Last updated: 23 February 2011
Welsh painter Gwen John lived the majority of her life in France, was model and lover to renowned sculptor Auguste Rodin and was the sister of flamboyant artist Augustus John.
Gwen John was born in 1876 in Haverfordwest, Pembrokeshire, the second of four children. The John family moved to Tenby while she was in her infancy, where her younger brother Augustus was born in 1878.
Gwen followed Augustus to study at the Slade School in London between the years of 1895-1898. The siblings shared living quarters during their time at the school.
In 1898 Gwen visited Paris for the first time. After her graduation she briefly worked with the highly fashionable American-born painter, artist and etcher James Whistler in Paris and studied at his Académie Carmen. She returned to London in 1899, exhibiting her work for the first time in 1900.
Three years later Gwen returned to France with friend Dorelia McNeill, who would later become Augustus's second wife. She found work as an artist's model in Paris, and lived in the city from 1904.
In contrast to her brother, Gwen was fastidious, contemplative and slow-working; her first paintings there were of cats, self-portraits and of the interior of her own room. She began modelling for Auguste Rodin in 1904, and subsequently became his lover. Despite the 36 year age gap Gwen became obsessively attached to the painter, her passion unabated in the ten year long love affair.

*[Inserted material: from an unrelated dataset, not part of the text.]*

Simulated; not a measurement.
{"formula": "RuPd3Pt12", "space_group": "P4/mmm", "property": "Bader charges", "method": {"name": "r²SCAN, with Bader's analysis of the density", "program": "our DFT code", "known_error": "In our tests on over 100 crystals, our DFT code's and VASP's mean charges of an element differed by 0.01 e in the median, and by about 0.3 e at most, in perchlorates, where our DFT code's match a calculation with all the electrons."}, "notes": ["Sites are numbered by element in the order of the structure's list, and are given only where an element's atoms differ by 0.05 e or more.", "A Bader charge is not an oxidation state: in a salt it's usually smaller, and in an alloy it also counts how the atoms share the space.", "Our own script averages the atoms' charges, and gives any maximum of the density on a bond between two like atoms of a non-metal or metalloid to those atoms.", "Electrons between the atoms, as in an electride, count as an atom's unless the density has a maximum there.", "The values leave out spin–orbit coupling.", "The remaining notes are on the crystal's structure and ground state.", "The magnetic orders were compared without spin–orbit coupling, which is strong on Ru, and can change which is lowest.", "r²SCAN can give a metal moments that are too large, or that the real one lacks, and can choose the wrong order."], "values": {"mean_charges_e": {"Ru": 0.59, "Pd": 0.18, "Pt": -0.09}, "charges_of_unlike_sites_e": {"Pt1": -0.15, "Pt2": -0.06, "Pt3": -0.08, "Pt4": -0.12, "Pt5": -0.07}, "mean_basin_volumes_Å3": {"Ru": 13.0, "Pd": 13.5, "Pt": 15.7}}, "structure": {"cell": {"a": 3.925, "c": 15.714}, "sites": [["Ru", "1a", 0, 0, 0], ["Pd", "1b", 0, 0, 0.5], ["Pd", "2g", 0, 0, 0.2488], ["Pt", "1c", 0.5, 0.5, 0], ["Pt", "1d", 0.5, 0.5, 0.5], ["Pt", "2h", 0.5, 0.5, 0.2495], ["Pt", "4i", 0, 0.5, 0.1226], ["Pt", "4i", 0, 0.5, 0.3749]], "relaxed_in": "r²SCAN", "starting_structure": "a calculated one from the Alexandria database"}, "ground_state": {"method": "r²SCAN", "program": "our DFT code", "energy_above_hull_meV_per_atom": 9, "magnetic_order": "ferromagnetic"}, "run_times": {"this_property": ["Our DFT code, r²SCAN single point with Bader charges (16 atoms, 1,152 k-points, spin-polarised): 75 s on 16 vCPUs (AMD EPYC)."]}}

In 1910 she moved to the Parisian suburb of Meudon where Rodin lived and where she was to spend the rest of her life. It was in this suburb that she met the noted American art collector John Quinn who would become her patron. She also entered the Catholic Church during this period which gave the artist, inclined to self-neglect and isolation, a sense of solace, especially so as her turbulent relationship with Rodin ebbed away.
Gwen developed a unique style of painting depicting what was close to her. After the death of Rodin in 1917, her religious belief became the centre of her life. She exhibited for the first time in Paris in 1919 and did so regularly afterwards until the mid 1920s. After this time she became increasingly isolated and produced little, perhaps as a result of Quinn's death in 1924.
In 1926 she began a romantic relationship with Véra Oumançoff, though the latter ended the affair some four years later. Gwen's artistic output drastically reduced towards the end of her life, with no evidence to suggest that she produced anything in her final years.
Gwen's life ended in Dieppe in September 1939, the artist dying virtually unknown at the age of 63. She had prepared her will before her journey to the sea, a region she had visited many times, taking only this and instructions for her burial on her visit.
Though constantly overshadowed by the fame of her younger brother in her lifetime, Gwen John has become a celebrated painter of international renown. She left behind more than two hundred paintings and approximately 1,000 sketches.